Statues are boring, right? Try and tell a teenager they are going to spend the morning looking at sculptures depicting the journey of life. Chances are you’ll get a huff and some seriously raised eyebrows in return.
However, the Vigeland Park in Oslo is different. It has 212 statues spread out in a perfectly symmetrical park which, in addition to celebrating one of Norway’s greatest artists, also serves as a favourite picnic place amongst Norwegians in summer. One has to be pretty hard boiled not to get impressed with the huge, yet intricate statues. Oh, and did I mention that all of Vigeland’s statues are nude? Your teenager may develop an sudden interest in carved monuments after all…

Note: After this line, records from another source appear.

{"formula": "Mg4TiN4", "sg": "P-1", "xc": "HSE06", "computed energy gap [eV]": 2.78}
{"formula": "Fe7TaO12", "sg": "P1", "xc": "r²SCAN", "cell volume per atom [Å3/atom]": 10.4}
{"formula": "Na2AlTaO5", "sg": "Pnma", "xc": "r²SCAN", "magnetization M [μ_B/atom]": 0.00}
{"formula": "Mg3VS4", "sg": "R-3m", "case": "temperature: 300, mass of: V, mass: 24.3", "xc": "Boltzmann equation in r2SCAN+rVV10, with V's mass set to 24.3", "r²SCAN BTE mode-averaged phonon linewidth normalized by frequency at 300 K with mass substitution on one element [%]": 1.05, "wave-like tunneling fraction of the lattice thermal conductivity at 300 K from the Boltzmann transport equation in r2SCAN with the mass of one element altered [%]": 4.28, "four-phonon scattering fraction for heat-carrying modes at 300 K from the Boltzmann transport equation with r2SCAN and an altered atomic mass for one element [%]": 18.1, "Λ_50 at 300 K (phonon BTE, r2SCAN, mass of one element changed) [nm]": 17.2}
{"formula": "As2O5", "sg": "C2/c", "xc": "HSE06", "magnetization M [μ_B/atom]": 0.00}
{"formula": "ordered Tl2Hg0.5Zn2.5Te4", "sg": "C2", "xc": "r²SCAN", "cell volume per atom [Å3/atom]": 30.1}
{"formula": "KBaCuO3", "sg": "Pbca", "xc": "r2SCAN+U", "bulk modulus B [GPa]": 50}
{"formula": "copper antimony ditelluride (CuSbTe2)", "sg": "P3m1", "xc": "HSEsol", "magnetization M [μ_B/atom]": 0.00}
{"formula": "W5Mo", "sg": "Cmmm", "case": "(101) surface plane", "xc": "r2SCAN+rVV10", "surface energy γ [J m-2]": 4.00}
{"formula": "Si5O9(C2O4)", "sg": "C2", "xc": "HSE06", "computed minimum direct band gap [eV]": 5.80}
{"formula": "AgGaSi2As4", "sg": "I-4", "xc": "r²SCAN", "computed energy gap [eV]": 0.52}
{"formula": "AlSiS3", "sg": "R-3", "case": "temperature: 300", "xc": "r2SCAN+rVV10", "maximum directional lattice thermal conductivity at 300 K from the Boltzmann transport equation with r2SCAN [W m-1 K-1]": 18.73, "κ_L (avg., isotopically pure, 300 K, r2SCAN-BTE) [W m-1 K-1]": 13.50, "four-phonon (4ph) share of scattering among the phonons responsible for heat transport at 300 K from the Peierls–Boltzmann equation in r2SCAN [%]": 4.0, "MFP below which phonons contribute 50% of κ_lat at 300 K (r²SCAN, BTE) [nm]": 58.9, "lattice thermal conductivity along the a axis at 300 K from the Boltzmann transport equation with r2SCAN [W m-1 K-1]": 18.73, "lattice thermal cond. κ_latt ∥ b (T = 300 K, r2SCAN, Boltzmann eq.) [W m-1 K-1]": 18.73}
{"formula": "Na4ZnGa12P10", "sg": "I-43m", "xc": "r²SCAN", "cell volume per atom [Å3/atom]": 20.0}
{"formula": "TlV3O9", "sg": "C2/m", "xc": "r2SCAN+rVV10", "modulus of rigidity [GPa]": 44.4, "elastic modulus [GPa]": 115}
{"formula": "SmY2Ta3O12", "sg": "C2/c", "xc": "r²SCAN", "elastic modulus [GPa]": 196}
{"formula": "BaLu2O4", "sg": "Cmcm", "xc": "r²SCAN", "theoretical density [g/cm³]": 8.72, "energy relative to the most stable decomposition products [meV per atom]": 45, "atomisation energy per atom [eV per atom]": 6.68}
{"formula": "ordered Cu2Cd0.5Zn0.5SnS4", "sg": "P-42m", "xc": "r²SCAN", "bulk modulus B [GPa]": 74}
{"formula": "Pd2BeB", "sg": "Amm2", "xc": "linear response in r2SCAN", "e-ph coupling parameter λ from the r²SCAN meta-GGA": 0.48}
{"formula": "PbCu2GeS4", "sg": "P3_121", "xc": "HSE06", "ΔH_f [eV per atom]": -0.46}
{"formula": "Ca7Ge4Cl28", "sg": "P-1", "xc": "DD-r2SCANH with spin-orbit coupling", "computed energy gap [eV]": 7.10}
{"formula": "LaFe6Pt2TlSb24", "sg": "R-3", "case": "temperature: 300", "xc": "r²SCAN", "r2SCAN BTE lattice thermal conductivity along c at 300 K [W m-1 K-1]": 2.30}
{"formula": "nitrogen trifluoride (NF3)", "sg": "P-1", "case": "(010) surface plane", "xc": "r2SCAN+rVV10", "surface energy γ [J m-2]": 0.09}
{"formula": "Fe3Sb", "sg": "Pm-3n", "xc": "r²SCAN", "maximum magnetic moment on an individual atom [Bohr magnetons]": 2.74, "spontaneous magnetization [T]": 1.64, "absolute value of the spin polarization at E_F [%]": 56, "lowest energy among non-FM spin configurations, referenced to FM [meV per magnetic atom]": 100}
{"formula": "Mg3MoB8", "sg": "P6/mmm", "xc": "r2SCAN with the coupling to phonons", "electronic specific heat coefficient γ calculated with r2SCAN [mJ/(mol K²)]": 9.56}
{"formula": "InAlSb2", "sg": "P-4m2", "xc": "r2SCAN+rVV10", "modulus of rigidity [GPa]": 27, "elastic modulus [GPa]": 68}
{"formula": "TlGeTe2", "sg": "I4/mcm", "case": "(101) surface plane", "xc": "r2SCAN+rVV10", "remark": "perhaps lowered by a distortion", "surface energy γ [J m-2]": 0.34}
{"formula": "Ta3Ir4In2Sb3", "sg": "P-43m", "xc": "r2SCAN+rVV10", "magnetization M [μ_B/atom]": 0.00}
{"formula": "Pr2SnSb4", "sg": "Immm", "xc": "r²SCAN", "ΔH_f [eV per atom]": -0.74}
{"formula": "SbAs9Cl26", "sg": "P1", "xc": "the Bethe-Salpeter equation (on r2SCAN's bands)", "lowest singlet exciton binding energy from the Bethe–Salpeter equation [eV]": 0.857, "singlet–triplet exchange splitting of the lowest exciton [meV]": 323.1, "oscillator strength f of the lowest-energy bright exciton, maximized over light polarization [per nm³]": 0.7, "total oscillator strength f_tot of the first bright exciton [per nm³]": 0.23, "E(first non-dark singlet) − E(S_1) [meV]": 451, "splitting between the lowest singlet and the lowest bright exciton [meV]": 451}
{"formula": "LuCu2Zn2P3", "sg": "R-3m", "xc": "r²SCAN", "magnetization M [μ_B/atom]": 0.00}
{"formula": "Tl2ZnSiTe4", "sg": "I-42m", "case": "(100) surface plane", "xc": "r2SCAN+rVV10", "surface energy γ [J m-2]": 0.32}
{"formula": "MnGeO4", "sg": "Pmmm", "xc": "r²SCAN", "magnetization M [μ_B/atom]": 0.00}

Gustav Vigeland (1869 – 1943) dedicated fourty years of his life to creating this vast park in the centre of Oslo. Not only did he create the statues, he also designed the layout of the park, including the wrought iron gates and the park’s lamps.

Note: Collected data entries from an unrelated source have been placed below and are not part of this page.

Simulation summary

DFT (LDA) predicts that MnFe2Sn3 (Cmmm) has a density of states within about 0.2 eV of the Fermi level of 0.863 states/eV per atom, a spin polarisation near the Fermi level of -16.62 % and a largest spin moment on one atom of 2.385 μB.
DFT-PBEsol predicts that tetragonal TbPtAs (P4₂/mmc) has a net magnetic moment of 1.97 μB per atom.
GFN1-xTB (tight binding) predicts that orthorhombic ordered AgCl₀.₅I₀.₂₅Br₀.₂₅ (Ama2) has a bulk modulus of 38 GPa.
DFT-PBEsol predicts that tetragonal Ni₄BSi (P4/mmm) has a density of states within about 0.2 eV of the Fermi level of 0.330 states/eV per atom.
MACE-MPA-0 (machine-learned potential) gives monoclinic Mg₂Ru₃O₈ (C2/m) (remark: doubtful: the cell is unstable against strain in DFT) a shear modulus (Hill average) of 35.12 GPa, a Young's modulus (Hill average) of 95.04 GPa, a Poisson's ratio (Hill average) of 0.353, a longitudinal speed of sound in a polycrystal of 5.379 km/s, a transverse speed of sound in a polycrystal of 2.564 km/s and an elastic Debye temperature of 380.7 K.
MACE-MPA-0 (machine-learned potential) predicts that triclinic Co₉AgCu₂ (P1̄) ((001) plane strained biaxially by -1%) has a volume of 11.6 Å³ per atom.
PET-MAD-S 1.6 (machine-learned potential) predicts that rhombohedral Ag₃NO₃Se (R3c) (+1.5% [11̄00] uniaxial strain) has a volume of 14.9 Å³ per atom.
DFT-PBEsol gives TiFeSi (P63/mmc) a theoretical band gap of 0.00 eV.
OFR2 gives tetragonal ordered SrZn₂Ge₀.₅Si₁.₅ (P4̄m2) ((001) plane strained biaxially by +2%) a volume of 19.5 Å³ per atom.
WC predicts that SrCu (P63/mmc) has a formation energy of -0.06 eV per atom.
r2SCAN+rVV10 gives orthorhombic PbS (Cmcm) a mean electron effective mass of 0.25 electron masses. In experiments on PbS (halite, Fm-3m), the electron mass is 0.16 m_e.
DFT (r2SCAN) predicts that orthorhombic In₄Co (Ibam) (using the Mg₄Co cell parameters) (remark: doubtful) has a density of states within about 0.2 eV of the Fermi level of 0.418 states/eV per atom, a spin polarisation near the Fermi level of 0.13 % and a largest spin moment on one atom of 1.352 μB.
DFT (r2SCAN) gives cubic NpCo₂ (Fd3̄m) ((001) plane strained biaxially by +0.75%) (remark: doubtful) a theoretical band gap of 0.00 eV.
hybrid DFT (HSE06) predicts that orthorhombic AlZrSc₅Sn (Amm2) has a formation energy of -0.37 eV per atom.
DFT (r2SCAN) gives hexagonal YCo (P6₃/mmc) a density of 5.901 g/cm³, a mean distance to the nearest neighbour of 2.578 Å, a lattice constant a of 4.604 Å, a lattice constant c of 4.532 Å and a mean distance from the Co site to its 2 nearest neighbours of 2.266 Å.
MACE-MPA-0 (machine-learned potential) predicts that cubic Nb (Fm3̄m) (remark: doubtful: the cell is unstable against strain in DFT) has an elastic constant C11 of 73.90 GPa, an elastic constant C12 of 251.0 GPa and an elastic constant C44 of -61.99 GPa.
DFT-PBEsol gives ZnGd3O (R-3m) (on the lattice of MgGd3O) a mean distance to the nearest neighbour of 2.607 Å and a mean distance from the Zn site to its 12 nearest neighbours of 3.406 Å.
DFT (r2SCAN) predicts that orthorhombic Au₂GeTe₃ (Imm2) has a density of 7.722 g/cm³, a mean distance to the nearest neighbour of 2.670 Å, a lattice constant a of 4.504 Å, a lattice constant b of 13.12 Å, a lattice constant c of 6.182 Å and a mean distance from the Au site to its 4 nearest neighbours of 2.715 Å.
HSE06+D3 gives monoclinic HI₃ (P2₁/m) (pressure: 6 GPa) a lattice constant a of 5.357 Å, a lattice constant b of 3.904 Å, a lattice constant c of 10.63 Å, a density of 5.816 g/cm³, a mean distance to the nearest neighbour of 2.141 Å and a shortest distance from I to its first shell of neighbours of 1.631 Å.
DFT (LDA) predicts that rhombohedral Li₅HF₄ (R3̄m) ((0001) plane strained biaxially by +4.5%) has a volume of 8.2 Å³ per atom.
PET-OMAD-S (machine-learned potential) predicts that tetragonal MgPd₅Al₄ (P4/mmm) has a bulk modulus of 133 GPa.
HSE12s gives Ti2FeN (P63/mmc) a theoretical band gap of 0.00 eV.
PET-OMat-S (machine-learned potential) gives cubic UPt₄Cu (F4̄3m) a bulk modulus of 184 GPa.
DFT-PBEsol predicts that Re3Fe3Ga2 (Pmmm) (on the lattice of Mn3Fe3Ga2) has a mean distance to the nearest neighbour of 2.462 Å and a mean distance from the Re site to its 12 nearest neighbours of 2.557 Å.
HSEsol gives orthorhombic LuVPO (Pmma) ((100) plane strained biaxially by -1%) a theoretical band gap of 1.04 eV.
DFT-PBEsol predicts that cubic V₆PdGa (Pm3̄) has a formation energy of -0.18 eV per atom.
MS1 predicts that tetragonal ScMnAu₂ (P4/mmm) (remark: not the ground state) has a density of states within about 0.2 eV of the Fermi level of 0.571 states/eV per atom, a mean Fermi velocity of 6.187 10⁵ m/s, a spin polarisation near the Fermi level of 0.39 % and a largest spin moment on one atom of 4.196 μB.
DFT-PBEsol gives FeCSi (C2/m) (on the lattice of FeBSi) a net magnetic moment of 0.13 μB per atom.
hybrid DFT (HSE06) predicts that tetragonal FeRuPt₄Ni₄ (P4mm) has a net magnetic moment of 0.87 μB per atom.
r2SCAN+D3(BJ) gives monoclinic Sn₂VSe₅S (Cm) a density of 5.475 g/cm³, a mean distance to the nearest neighbour of 2.568 Å, a lattice constant a of 13.77 Å, a lattice constant b of 3.678 Å, a lattice constant c of 8.832 Å and a β of the conventional cell of 104.1 °.
optB88-vdW predicts that Ba3Ag2Bi4 (C2/m) has a density of states within about 0.2 eV of the Fermi level of 0.297 states/eV per atom.
DFT (r2SCAN) predicts that orthorhombic Ca₄Ir₂NiPtN₄ (Fmmm) has a density of states within about 0.4 eV of the Fermi level of 0.336 states/eV per atom.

The Vigeland Park (also known as the Frognerpark) is open to the public free of charge, and one can easily spend hours roaming around the statues. Grasping what Vigeland wanted to convey with his sculptures is something you cannot do in an hour. After all, we’re talking about the battles of mankind here. The troubled love between man and woman. Childbirth, ageing, the full circle. Therefore, the best way to take it all in is by meandering down the main axis of the park, maybe bring some bread to feed the ducks, throw in a coffee break at the park’s wonderfully old fashioned cafe by the bridge (NOT the more modern cafe by the entrance). Spending more than just a few hours is the way to go.

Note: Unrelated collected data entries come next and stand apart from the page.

First-principles data

CoFeN2 (P-4m2) by GGA-PBEsol (remark: without LO-TO splitting) => highest phonon wavenumber at q = 0 (without LO–TO splitting) 683 1/cm
B2NP (#187) by rev-vdW-DF2 (remark: without LO-TO splitting) => highest phonon wavenumber at q = 0 (without LO–TO splitting) 1334 1/cm
MoN (molybdenum mononitride) (#194), in the unit cell of NbN by GGA-PBE (remark: without LO-TO splitting) => highest phonon wavenumber at q = 0 (without LO–TO splitting) 509 1/cm
PdPt2Co3 (#123) by EAM (force field) (remark: without LO-TO splitting) => highest phonon wavenumber at q = 0 (without LO–TO splitting) 251 1/cm
cubic titania (#225) by GGA-PBE (remark: without LO-TO splitting) => highest phonon wavenumber at q = 0 (without LO–TO splitting) 561 1/cm; vs measured: TiO2 (rutile, P42/mnm): highest zone-centre phonon 826 cm⁻¹ (single crystal, B2g mode)
GaInTe2 (#140), (001) plane strained biaxially by +3.6%, remaining dimensions unchanged by GGA-PBE (remark: without LO-TO splitting) => highest phonon wavenumber at q = 0 (without LO–TO splitting) 211 1/cm
rammelsbergite (nickel diarsenide) (#58) by r²SCAN (remark: without LO-TO splitting) => highest phonon wavenumber at q = 0 (without LO–TO splitting) 292 1/cm
ZnHfO3 (R3c) by GGA-PBEsol (remark: without LO-TO splitting) => highest phonon wavenumber at q = 0 (without LO–TO splitting) 757 1/cm
Ag2LiAs (#225) by SevenNet-l3i5 (machine-learned potential) (remark: without LO-TO splitting) => highest phonon wavenumber at q = 0 (without LO–TO splitting) 276 1/cm
Fe2BiTiO6 (#146) by MACE-MPA-0 (machine-learned potential) (remark: without LO-TO splitting) => highest phonon wavenumber at q = 0 (without LO–TO splitting) 609 1/cm
1T-tin(IV) selenide by vdW-DF-C09 (remark: without LO-TO splitting) => highest phonon wavenumber at q = 0 (without LO–TO splitting) 234 1/cm
ZnHgSTe (#25), (001) plane strained biaxially by +1.6%, remaining dimensions unchanged by PET-OMat-S+D3(BJ) (machine-learned potential) (remark: without LO-TO splitting) => highest phonon wavenumber at q = 0 (without LO–TO splitting) 225 1/cm
KNaO (F-43m) by PW91 (remark: without LO-TO splitting) => highest phonon wavenumber at q = 0 (without LO–TO splitting) 239 1/cm
LiSbS2 (#166) by PBE+D3 (remark: without LO-TO splitting) => highest phonon wavenumber at q = 0 (without LO–TO splitting) 285 1/cm
Hf4S7Se (#156) by PBE+D3(BJ) (remark: without LO-TO splitting) => highest phonon wavenumber at q = 0 (without LO–TO splitting) 328 1/cm
CuTa (#221), input structure in space group P4/mmm by PET-OMat-S (machine-learned potential) (remark: without LO-TO splitting) => highest phonon wavenumber at q = 0 (without LO–TO splitting) 155 1/cm
omega-phase titanium, under biaxial strain of +1% in the (10-10) plane by MEAM (force field) (remark: without LO-TO splitting) => highest phonon wavenumber at q = 0 (without LO–TO splitting) 203 1/cm
Sn2SSe (#166) by PET-OMat-S (machine-learned potential) (remark: without LO-TO splitting) => highest phonon wavenumber at q = 0 (without LO–TO splitting) 169 1/cm
InCuSSe (#25), ε_[100] = -1.5%, uniaxial by GGA-PBEsol (remark: without LO-TO splitting) => highest phonon wavenumber at q = 0 (without LO–TO splitting) 287 1/cm
LiSbSe2, 2D sheet, -1% equibiaxial in-plane strain by MACE-MPA-0+D3(BJ) (machine-learned potential) (remark: without LO-TO splitting) => highest phonon wavenumber at q = 0 (without LO–TO splitting) 257 1/cm
stumpflite (PtSb) by GGA-PBEsol (remark: without LO-TO splitting) => highest phonon wavenumber at q = 0 (without LO–TO splitting) 188 1/cm
NbP (I41md) by GGA-PBEsol (remark: without LO-TO splitting) => highest phonon wavenumber at q = 0 (without LO–TO splitting) 391 1/cm; vs measured: highest zone-centre phonon 389.2 cm⁻¹ (non-centrosymmetric body-centred tetragonal (NbAs type), single crystal, 300 K, polarized micro-Raman)
cubic zirconium oxide, at a pressure of 4 GPa by r²SCAN (remark: without LO-TO splitting) => highest phonon wavenumber at q = 0 (without LO–TO splitting) 587 1/cm; vs measured: ZrO2 (monoclinic, P21/c) at ambient pressure: highest zone-centre phonon 757 cm⁻¹ (highest Raman-active mode, Raman spectroscopy)
LaCsS2 (#166), (0001) plane strained biaxially by +3%, remaining dimensions unchanged by GGA-PBEsol (remark: without LO-TO splitting) => highest phonon wavenumber at q = 0 (without LO–TO splitting) 223 1/cm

Calculated properties

## unsupported (100) nanosheet comprising 6 cationic layers of orthorhombic Pca21-HfO$_2$, polar axis along c, 3 H$_2$O adsorbed on each surface per 25 Å² cell
LDA on r2SCAN+rVV10 geometries results
remark: not checked against measurements; some molecules are loosely bound and turn easily; sensitive to the arrangement of H
magnitude of the difference between its faces' vacuum levels: 0.03 eV

## unsupported (110) nanosheet comprising 6 cationic layers of t-ZrO$_2$ (P42/nmc), reference cell for hkl: 3.6 × 3.6 × 5.2 Å, adsorbate loading per face: 1 HCl per 26 Å²
PBEsol on r2SCAN+rVV10 geometries results
remark: not checked against measurements; the film left that phase as it relaxed, and what it became depends on the search; sensitive to the arrangement of H
magnitude of the difference between its faces' vacuum levels: 0.00 eV

## unsupported (111) nanosheet comprising 5 cationic layers of m-Hf$_{0.5}$Zr$_{0.5}$O$_2$ (P21/c), Hf and Zr on alternating planes, each surface covered with 3 NH$_3$ per 49 Å² cell
r2SCAN+rVV10 results
remark: not checked against measurements; sensitive to the arrangement of H
magnitude of the difference between its faces' vacuum levels: 0.60 eV
change in ionisation energy from the bare film (from the bulk band edge, mean of both faces): -2.49 eV

## β-Ga$_2$O$_3$(-201) slab in vacuum (6 cation layers, bulk space group C2/m), 12.2 × 3.0 × 5.8 Å cell setting, 2×1 lateral supercell, uptake of 2 HF per 45 Å² of each surface
r2SCAN on r2SCAN+rVV10 geometries results
remark: not checked against measurements; sensitive to the arrangement of H
magnitude of the difference between its faces' vacuum levels: 0.00 eV

## a free-standing (10-10) film of 12 cation layers cut from α (corundum, R-3c) Al2O3, indexed on a 4.8 × 4.8 × 13.0 Å cell, with 3 NH3 taken up on each face per 62 Å² cell
PBEsol on r2SCAN+rVV10 geometries results
remark: not checked against measurements; sensitive to the arrangement of H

If you’re lucky enough to be there on a sunny day, expect the park to fill with the smell of bbq’d hot dogs at teatime. Once the Norwegians finish work, they will head to the park with a single use bbq, a few beers and maybe a football. This is one Oslo experience which won’t let you down. It won’t blow your holiday budget and it will most likely change the way you view statues forever.Best part of the park is that the statues are accessible to touch, feel and even climb on! You’ll have to look far to find a more artistic playground for your children. Anatomy cast in stone turns out to be a big hit with teenage visitors… The icing on the cake is no doubt “The Monolith”. It is a 14m high statue consisting of 121 figures. Its exact symbolic meaning is debated, but one common interpretation is that it represents man’s quest to become closer to the divine.